TASK BRIEF
Below are entries; output exactly the lines from the one with "K -0.035 4.804 19.658" to the one with "O 2.395 5.476 26.7", both included, and nothing else.

RECORDS SUPPLIED
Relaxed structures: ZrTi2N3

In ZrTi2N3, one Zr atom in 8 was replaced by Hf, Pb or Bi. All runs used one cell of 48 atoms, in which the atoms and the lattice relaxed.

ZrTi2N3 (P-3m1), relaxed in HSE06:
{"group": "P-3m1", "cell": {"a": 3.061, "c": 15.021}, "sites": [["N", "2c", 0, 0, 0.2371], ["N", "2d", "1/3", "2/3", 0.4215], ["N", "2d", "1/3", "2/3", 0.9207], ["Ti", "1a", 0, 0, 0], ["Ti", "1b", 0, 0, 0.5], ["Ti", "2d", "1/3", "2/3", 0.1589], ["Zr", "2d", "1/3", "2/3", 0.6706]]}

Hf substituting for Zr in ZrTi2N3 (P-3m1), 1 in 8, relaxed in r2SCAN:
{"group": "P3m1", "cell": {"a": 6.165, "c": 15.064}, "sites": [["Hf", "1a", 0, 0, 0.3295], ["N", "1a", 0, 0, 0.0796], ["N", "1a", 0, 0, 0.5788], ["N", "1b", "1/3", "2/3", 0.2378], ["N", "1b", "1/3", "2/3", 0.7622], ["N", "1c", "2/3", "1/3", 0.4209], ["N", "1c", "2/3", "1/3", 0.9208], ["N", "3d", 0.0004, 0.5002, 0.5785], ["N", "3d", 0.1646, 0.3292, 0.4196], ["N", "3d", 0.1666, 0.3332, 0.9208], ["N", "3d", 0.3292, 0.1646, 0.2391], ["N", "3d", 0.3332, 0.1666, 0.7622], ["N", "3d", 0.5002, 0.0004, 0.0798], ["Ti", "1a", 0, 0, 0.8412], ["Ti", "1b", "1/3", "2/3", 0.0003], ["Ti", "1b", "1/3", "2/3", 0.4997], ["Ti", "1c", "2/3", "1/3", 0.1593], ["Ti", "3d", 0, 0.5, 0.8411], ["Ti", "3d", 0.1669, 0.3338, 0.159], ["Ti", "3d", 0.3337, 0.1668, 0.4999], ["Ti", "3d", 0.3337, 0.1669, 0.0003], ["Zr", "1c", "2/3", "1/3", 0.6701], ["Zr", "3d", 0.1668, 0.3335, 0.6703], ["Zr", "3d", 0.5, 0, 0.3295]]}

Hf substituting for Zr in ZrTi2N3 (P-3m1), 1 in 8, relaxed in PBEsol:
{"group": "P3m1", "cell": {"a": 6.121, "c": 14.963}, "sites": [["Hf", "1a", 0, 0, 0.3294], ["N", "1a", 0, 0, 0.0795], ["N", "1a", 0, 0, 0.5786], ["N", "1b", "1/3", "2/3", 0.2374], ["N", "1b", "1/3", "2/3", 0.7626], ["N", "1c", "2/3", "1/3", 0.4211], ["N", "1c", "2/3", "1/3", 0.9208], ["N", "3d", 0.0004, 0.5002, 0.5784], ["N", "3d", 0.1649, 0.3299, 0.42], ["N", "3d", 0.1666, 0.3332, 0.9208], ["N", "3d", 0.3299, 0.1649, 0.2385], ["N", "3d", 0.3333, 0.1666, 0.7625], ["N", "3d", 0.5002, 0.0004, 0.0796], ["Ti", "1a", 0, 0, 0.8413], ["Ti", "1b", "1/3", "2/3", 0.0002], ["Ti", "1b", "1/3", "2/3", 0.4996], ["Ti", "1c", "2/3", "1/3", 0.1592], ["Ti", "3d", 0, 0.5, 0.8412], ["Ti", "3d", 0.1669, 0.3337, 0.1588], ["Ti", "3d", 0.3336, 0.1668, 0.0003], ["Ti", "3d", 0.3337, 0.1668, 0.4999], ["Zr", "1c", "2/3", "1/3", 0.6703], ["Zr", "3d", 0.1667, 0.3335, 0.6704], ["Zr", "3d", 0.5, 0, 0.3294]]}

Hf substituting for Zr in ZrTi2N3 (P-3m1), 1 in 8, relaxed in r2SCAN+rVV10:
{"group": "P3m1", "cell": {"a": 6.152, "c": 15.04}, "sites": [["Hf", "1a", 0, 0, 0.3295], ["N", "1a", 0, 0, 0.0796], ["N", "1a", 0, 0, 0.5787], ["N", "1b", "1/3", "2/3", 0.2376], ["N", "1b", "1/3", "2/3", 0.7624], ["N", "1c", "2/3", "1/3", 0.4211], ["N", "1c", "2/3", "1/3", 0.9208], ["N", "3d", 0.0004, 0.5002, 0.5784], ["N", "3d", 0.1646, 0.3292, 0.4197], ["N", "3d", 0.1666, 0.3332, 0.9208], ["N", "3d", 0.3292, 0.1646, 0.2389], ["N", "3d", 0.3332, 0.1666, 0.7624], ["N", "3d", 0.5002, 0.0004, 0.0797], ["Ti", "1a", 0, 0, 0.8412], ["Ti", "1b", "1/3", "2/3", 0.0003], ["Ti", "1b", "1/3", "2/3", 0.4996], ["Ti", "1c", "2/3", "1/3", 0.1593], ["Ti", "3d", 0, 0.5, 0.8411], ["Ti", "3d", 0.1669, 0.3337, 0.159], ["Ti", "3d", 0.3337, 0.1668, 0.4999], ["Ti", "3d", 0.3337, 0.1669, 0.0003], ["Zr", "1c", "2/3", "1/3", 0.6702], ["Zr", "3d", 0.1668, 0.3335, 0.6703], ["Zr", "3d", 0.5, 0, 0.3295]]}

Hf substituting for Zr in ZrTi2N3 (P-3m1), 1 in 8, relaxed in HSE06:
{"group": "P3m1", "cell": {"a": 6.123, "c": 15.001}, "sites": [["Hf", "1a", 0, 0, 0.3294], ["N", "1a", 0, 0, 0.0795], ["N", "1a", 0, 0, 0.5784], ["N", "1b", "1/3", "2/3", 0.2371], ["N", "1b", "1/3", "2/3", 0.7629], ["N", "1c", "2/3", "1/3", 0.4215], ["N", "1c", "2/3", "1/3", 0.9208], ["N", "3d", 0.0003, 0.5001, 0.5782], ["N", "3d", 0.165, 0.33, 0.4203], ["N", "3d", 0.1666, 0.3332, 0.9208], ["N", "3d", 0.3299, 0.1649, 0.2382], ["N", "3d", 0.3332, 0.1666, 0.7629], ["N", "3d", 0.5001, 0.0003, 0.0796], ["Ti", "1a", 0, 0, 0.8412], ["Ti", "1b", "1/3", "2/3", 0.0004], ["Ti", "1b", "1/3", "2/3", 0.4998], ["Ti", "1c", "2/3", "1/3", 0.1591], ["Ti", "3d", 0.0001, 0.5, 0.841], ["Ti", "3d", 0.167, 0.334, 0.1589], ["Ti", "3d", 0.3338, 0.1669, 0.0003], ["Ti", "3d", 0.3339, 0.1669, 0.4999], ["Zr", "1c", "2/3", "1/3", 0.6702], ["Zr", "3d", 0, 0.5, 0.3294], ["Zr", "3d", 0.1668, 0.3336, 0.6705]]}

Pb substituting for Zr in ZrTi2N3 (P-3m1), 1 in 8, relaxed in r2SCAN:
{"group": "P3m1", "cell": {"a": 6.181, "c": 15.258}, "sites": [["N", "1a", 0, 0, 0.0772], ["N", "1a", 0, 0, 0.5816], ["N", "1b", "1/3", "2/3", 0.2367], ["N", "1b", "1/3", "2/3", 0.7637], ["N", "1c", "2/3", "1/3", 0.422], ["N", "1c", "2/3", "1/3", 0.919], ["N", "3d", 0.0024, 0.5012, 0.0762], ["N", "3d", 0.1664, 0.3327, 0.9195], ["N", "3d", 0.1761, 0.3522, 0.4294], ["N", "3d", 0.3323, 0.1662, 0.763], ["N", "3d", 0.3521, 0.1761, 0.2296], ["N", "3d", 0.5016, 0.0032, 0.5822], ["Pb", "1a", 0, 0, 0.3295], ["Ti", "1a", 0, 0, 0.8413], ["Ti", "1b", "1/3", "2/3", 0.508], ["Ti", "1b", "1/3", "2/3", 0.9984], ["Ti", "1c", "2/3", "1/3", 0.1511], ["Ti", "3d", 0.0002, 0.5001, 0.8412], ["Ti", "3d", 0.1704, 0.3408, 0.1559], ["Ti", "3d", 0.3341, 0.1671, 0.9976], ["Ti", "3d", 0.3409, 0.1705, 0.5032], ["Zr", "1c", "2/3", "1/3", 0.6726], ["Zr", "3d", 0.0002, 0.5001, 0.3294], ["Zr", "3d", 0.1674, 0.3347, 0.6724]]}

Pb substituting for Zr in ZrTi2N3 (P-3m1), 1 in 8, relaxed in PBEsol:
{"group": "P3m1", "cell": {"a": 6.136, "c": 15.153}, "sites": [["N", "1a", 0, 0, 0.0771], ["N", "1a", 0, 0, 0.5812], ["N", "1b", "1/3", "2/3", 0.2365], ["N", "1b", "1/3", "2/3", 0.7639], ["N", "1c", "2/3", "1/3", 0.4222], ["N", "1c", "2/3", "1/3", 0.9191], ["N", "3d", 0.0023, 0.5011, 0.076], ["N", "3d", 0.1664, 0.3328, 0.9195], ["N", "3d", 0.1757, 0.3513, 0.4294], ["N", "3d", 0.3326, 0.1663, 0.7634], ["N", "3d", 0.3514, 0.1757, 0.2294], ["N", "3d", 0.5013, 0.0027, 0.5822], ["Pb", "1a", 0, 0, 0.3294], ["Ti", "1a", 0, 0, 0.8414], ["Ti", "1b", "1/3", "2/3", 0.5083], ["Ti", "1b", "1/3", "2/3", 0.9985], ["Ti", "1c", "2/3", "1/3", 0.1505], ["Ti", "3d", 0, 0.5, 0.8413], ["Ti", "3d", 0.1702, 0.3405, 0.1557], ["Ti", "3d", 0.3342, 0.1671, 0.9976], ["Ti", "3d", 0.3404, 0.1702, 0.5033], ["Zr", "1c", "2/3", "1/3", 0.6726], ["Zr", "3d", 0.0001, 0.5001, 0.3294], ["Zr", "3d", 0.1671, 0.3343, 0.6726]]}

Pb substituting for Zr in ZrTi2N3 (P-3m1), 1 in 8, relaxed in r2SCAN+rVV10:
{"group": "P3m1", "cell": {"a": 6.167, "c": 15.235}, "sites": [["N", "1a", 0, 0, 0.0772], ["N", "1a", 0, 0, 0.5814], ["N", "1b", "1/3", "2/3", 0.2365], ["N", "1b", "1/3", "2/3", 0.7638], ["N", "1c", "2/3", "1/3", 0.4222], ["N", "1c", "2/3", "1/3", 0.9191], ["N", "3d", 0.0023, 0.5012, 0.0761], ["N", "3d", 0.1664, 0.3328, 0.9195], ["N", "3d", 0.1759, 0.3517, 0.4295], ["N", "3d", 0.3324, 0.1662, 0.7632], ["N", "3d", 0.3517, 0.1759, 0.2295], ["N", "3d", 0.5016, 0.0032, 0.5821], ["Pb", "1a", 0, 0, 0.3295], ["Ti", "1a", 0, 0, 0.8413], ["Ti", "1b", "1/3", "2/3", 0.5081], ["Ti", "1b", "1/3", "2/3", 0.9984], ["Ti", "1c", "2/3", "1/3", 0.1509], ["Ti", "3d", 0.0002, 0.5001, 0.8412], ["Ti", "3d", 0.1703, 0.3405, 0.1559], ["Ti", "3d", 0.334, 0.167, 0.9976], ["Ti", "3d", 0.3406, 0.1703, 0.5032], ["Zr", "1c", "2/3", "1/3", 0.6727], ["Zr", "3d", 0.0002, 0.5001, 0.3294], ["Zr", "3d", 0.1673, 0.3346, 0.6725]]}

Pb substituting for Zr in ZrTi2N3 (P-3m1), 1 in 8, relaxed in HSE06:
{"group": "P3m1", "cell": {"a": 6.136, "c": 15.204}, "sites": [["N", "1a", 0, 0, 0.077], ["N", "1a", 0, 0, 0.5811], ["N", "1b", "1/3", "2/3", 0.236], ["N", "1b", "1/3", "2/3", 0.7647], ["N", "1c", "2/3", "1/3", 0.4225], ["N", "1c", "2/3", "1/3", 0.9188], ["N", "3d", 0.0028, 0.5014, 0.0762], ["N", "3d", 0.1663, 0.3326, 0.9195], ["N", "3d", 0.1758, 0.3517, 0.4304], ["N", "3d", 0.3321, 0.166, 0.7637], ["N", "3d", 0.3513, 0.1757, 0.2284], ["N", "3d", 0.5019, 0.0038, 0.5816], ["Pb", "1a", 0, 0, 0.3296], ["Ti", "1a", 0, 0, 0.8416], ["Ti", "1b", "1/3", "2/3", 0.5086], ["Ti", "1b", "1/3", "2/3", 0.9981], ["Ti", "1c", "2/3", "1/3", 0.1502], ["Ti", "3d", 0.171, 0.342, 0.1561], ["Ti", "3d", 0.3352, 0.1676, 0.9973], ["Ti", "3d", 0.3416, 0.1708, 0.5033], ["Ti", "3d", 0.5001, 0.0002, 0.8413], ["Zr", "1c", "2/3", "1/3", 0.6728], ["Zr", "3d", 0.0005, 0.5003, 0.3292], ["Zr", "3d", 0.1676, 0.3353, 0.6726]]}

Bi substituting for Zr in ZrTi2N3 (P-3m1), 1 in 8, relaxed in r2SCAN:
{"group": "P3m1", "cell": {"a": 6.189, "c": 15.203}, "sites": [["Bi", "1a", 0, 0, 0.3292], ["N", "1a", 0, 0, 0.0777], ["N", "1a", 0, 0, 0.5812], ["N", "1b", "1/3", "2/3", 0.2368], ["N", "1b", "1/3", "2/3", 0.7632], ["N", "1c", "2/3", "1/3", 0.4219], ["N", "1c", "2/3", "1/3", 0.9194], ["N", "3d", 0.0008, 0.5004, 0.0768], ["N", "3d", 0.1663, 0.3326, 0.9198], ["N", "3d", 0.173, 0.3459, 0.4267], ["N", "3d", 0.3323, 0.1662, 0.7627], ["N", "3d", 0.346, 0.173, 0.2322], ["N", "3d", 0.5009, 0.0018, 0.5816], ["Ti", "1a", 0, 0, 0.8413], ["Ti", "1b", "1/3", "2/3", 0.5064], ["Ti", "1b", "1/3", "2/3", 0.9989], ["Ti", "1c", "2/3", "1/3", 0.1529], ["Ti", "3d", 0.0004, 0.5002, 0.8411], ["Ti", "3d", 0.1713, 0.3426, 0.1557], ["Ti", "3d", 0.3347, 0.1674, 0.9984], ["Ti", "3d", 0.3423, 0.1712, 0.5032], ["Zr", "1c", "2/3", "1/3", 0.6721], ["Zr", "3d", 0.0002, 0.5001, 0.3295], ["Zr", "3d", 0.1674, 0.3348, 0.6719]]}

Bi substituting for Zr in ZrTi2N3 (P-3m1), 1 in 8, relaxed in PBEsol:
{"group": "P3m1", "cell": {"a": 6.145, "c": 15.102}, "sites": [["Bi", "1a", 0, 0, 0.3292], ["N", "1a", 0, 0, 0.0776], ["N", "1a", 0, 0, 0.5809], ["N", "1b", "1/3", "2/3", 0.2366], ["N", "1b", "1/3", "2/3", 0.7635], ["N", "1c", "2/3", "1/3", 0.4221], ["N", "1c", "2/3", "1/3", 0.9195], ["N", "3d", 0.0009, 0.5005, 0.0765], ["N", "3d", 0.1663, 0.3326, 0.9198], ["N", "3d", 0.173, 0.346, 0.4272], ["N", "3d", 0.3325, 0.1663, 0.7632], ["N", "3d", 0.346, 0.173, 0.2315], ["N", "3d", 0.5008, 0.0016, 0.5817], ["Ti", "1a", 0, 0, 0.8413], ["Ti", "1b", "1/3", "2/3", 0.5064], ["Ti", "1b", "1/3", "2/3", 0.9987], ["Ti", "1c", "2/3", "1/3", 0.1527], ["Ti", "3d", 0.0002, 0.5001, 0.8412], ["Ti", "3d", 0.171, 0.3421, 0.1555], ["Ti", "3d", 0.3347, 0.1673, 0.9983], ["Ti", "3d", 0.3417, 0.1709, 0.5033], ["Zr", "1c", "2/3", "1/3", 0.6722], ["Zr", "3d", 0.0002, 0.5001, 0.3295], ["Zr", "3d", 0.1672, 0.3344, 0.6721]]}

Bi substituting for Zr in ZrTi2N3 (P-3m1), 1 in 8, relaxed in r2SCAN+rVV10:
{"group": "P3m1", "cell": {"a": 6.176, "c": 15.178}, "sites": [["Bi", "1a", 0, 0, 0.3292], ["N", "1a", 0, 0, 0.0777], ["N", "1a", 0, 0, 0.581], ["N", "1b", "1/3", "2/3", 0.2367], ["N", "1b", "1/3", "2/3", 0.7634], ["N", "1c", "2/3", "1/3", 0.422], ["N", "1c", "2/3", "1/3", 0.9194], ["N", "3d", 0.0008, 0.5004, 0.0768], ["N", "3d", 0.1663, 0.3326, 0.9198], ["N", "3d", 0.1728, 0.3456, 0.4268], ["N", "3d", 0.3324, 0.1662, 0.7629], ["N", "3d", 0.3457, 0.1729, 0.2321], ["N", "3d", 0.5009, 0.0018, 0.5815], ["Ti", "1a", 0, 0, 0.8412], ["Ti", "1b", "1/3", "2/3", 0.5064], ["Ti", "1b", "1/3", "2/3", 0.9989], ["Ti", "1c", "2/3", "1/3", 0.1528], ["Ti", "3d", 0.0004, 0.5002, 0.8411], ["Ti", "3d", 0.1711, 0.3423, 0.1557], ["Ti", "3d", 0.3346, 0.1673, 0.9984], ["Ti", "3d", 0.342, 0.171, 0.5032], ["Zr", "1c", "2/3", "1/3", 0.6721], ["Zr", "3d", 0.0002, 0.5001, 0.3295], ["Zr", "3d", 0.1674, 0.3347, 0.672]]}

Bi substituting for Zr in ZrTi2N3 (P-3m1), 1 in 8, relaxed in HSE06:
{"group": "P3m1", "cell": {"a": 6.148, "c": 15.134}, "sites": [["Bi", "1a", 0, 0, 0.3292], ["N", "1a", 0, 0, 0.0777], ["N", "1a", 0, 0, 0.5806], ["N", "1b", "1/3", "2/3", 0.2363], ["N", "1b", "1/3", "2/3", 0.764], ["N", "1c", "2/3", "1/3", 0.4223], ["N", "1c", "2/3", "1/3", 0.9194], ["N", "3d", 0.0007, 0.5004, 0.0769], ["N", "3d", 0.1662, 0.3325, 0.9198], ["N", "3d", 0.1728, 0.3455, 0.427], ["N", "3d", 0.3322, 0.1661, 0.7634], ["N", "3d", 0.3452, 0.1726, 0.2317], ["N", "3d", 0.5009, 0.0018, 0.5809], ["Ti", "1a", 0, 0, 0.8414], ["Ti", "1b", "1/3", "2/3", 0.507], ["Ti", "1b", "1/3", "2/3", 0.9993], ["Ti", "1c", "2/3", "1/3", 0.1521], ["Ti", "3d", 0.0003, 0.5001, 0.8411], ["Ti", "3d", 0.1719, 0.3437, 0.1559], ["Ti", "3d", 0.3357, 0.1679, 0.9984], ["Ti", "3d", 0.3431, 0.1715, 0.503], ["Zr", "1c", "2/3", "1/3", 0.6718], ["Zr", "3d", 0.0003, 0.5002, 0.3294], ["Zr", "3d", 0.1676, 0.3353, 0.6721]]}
---
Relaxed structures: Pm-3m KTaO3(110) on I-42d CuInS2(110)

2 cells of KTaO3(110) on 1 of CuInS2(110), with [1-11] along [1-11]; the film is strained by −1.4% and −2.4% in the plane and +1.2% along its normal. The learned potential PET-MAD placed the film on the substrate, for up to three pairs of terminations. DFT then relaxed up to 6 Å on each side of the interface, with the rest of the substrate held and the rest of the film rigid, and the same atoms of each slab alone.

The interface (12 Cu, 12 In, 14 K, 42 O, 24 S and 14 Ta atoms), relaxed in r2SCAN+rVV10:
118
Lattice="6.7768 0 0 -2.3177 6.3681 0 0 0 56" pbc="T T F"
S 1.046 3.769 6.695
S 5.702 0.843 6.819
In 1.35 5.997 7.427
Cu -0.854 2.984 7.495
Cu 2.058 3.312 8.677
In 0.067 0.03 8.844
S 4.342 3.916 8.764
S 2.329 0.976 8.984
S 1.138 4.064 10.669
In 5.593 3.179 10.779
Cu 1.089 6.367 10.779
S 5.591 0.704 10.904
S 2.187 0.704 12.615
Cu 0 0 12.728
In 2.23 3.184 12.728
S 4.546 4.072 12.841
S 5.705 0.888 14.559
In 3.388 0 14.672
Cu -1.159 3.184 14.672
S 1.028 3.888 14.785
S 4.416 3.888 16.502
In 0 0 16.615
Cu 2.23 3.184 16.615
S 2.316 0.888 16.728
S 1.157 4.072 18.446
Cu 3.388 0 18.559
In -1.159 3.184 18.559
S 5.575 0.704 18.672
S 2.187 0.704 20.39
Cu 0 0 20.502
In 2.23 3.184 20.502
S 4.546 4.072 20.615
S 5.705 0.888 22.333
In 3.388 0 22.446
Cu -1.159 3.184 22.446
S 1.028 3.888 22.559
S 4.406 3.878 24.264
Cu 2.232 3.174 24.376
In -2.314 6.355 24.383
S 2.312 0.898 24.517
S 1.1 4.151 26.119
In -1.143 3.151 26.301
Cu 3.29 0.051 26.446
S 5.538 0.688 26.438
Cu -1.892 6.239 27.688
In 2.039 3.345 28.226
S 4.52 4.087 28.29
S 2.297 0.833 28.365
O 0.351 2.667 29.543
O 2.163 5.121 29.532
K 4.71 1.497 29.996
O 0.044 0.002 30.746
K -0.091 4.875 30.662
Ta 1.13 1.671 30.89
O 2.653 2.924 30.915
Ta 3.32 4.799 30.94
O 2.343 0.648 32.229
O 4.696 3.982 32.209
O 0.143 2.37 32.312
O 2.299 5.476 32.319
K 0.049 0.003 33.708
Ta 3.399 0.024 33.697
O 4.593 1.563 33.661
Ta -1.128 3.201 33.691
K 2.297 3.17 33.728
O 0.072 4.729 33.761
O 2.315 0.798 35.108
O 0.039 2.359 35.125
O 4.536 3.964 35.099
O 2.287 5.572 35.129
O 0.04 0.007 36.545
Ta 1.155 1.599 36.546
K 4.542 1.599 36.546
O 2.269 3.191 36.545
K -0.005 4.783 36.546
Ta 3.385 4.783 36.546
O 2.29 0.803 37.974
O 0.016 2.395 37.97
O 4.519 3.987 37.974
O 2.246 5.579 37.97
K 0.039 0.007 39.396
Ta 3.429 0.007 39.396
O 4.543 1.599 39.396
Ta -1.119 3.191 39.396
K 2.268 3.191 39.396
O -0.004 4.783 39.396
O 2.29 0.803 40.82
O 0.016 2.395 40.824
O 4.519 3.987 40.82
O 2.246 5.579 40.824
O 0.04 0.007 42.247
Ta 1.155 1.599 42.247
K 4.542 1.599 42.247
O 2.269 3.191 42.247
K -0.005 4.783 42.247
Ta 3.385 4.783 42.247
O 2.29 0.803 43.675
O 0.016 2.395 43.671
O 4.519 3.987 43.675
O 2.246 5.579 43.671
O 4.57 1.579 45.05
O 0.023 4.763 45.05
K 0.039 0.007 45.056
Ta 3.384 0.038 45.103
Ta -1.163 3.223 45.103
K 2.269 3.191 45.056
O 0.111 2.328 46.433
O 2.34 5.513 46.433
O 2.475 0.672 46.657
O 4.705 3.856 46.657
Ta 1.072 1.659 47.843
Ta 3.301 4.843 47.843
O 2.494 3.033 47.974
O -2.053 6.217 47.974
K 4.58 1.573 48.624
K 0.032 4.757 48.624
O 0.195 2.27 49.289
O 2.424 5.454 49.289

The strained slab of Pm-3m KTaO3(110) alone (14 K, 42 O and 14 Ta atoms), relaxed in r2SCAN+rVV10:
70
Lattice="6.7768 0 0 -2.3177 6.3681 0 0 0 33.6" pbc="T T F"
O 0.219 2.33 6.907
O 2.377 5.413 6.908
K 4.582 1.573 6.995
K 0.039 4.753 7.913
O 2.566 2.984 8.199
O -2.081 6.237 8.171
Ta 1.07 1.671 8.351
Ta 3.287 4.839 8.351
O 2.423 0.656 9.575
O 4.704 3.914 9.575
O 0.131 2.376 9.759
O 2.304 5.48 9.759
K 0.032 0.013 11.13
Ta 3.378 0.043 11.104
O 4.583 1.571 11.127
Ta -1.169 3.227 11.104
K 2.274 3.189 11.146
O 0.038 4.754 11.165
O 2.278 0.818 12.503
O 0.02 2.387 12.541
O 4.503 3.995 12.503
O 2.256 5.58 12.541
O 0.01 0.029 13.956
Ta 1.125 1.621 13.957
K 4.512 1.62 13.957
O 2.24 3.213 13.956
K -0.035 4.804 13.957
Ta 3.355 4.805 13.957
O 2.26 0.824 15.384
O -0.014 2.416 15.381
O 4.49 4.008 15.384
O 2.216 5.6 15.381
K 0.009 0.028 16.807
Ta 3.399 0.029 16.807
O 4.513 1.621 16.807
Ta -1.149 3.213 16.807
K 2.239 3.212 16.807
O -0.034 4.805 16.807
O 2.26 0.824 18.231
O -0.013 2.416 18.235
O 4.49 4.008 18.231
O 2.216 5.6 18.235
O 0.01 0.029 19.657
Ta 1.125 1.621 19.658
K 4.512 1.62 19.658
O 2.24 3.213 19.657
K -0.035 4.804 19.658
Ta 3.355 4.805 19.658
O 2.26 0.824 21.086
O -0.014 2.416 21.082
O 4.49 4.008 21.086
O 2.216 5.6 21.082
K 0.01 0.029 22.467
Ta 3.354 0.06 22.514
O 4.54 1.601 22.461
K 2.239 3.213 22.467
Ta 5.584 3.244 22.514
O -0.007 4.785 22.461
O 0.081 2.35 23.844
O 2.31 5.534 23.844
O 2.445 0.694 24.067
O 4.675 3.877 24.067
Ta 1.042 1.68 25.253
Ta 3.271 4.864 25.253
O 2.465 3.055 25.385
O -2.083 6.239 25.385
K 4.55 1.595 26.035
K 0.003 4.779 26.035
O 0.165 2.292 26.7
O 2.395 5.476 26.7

YOUR SOLUTION
K -0.035 4.804 19.658
Ta 3.355 4.805 19.658
O 2.26 0.824 21.086
O -0.014 2.416 21.082
O 4.49 4.008 21.086
O 2.216 5.6 21.082
K 0.01 0.029 22.467
Ta 3.354 0.06 22.514
O 4.54 1.601 22.461
K 2.239 3.213 22.467
Ta 5.584 3.244 22.514
O -0.007 4.785 22.461
O 0.081 2.35 23.844
O 2.31 5.534 23.844
O 2.445 0.694 24.067
O 4.675 3.877 24.067
Ta 1.042 1.68 25.253
Ta 3.271 4.864 25.253
O 2.465 3.055 25.385
O -2.083 6.239 25.385
K 4.55 1.595 26.035
K 0.003 4.779 26.035
O 0.165 2.292 26.7
O 2.395 5.476 26.7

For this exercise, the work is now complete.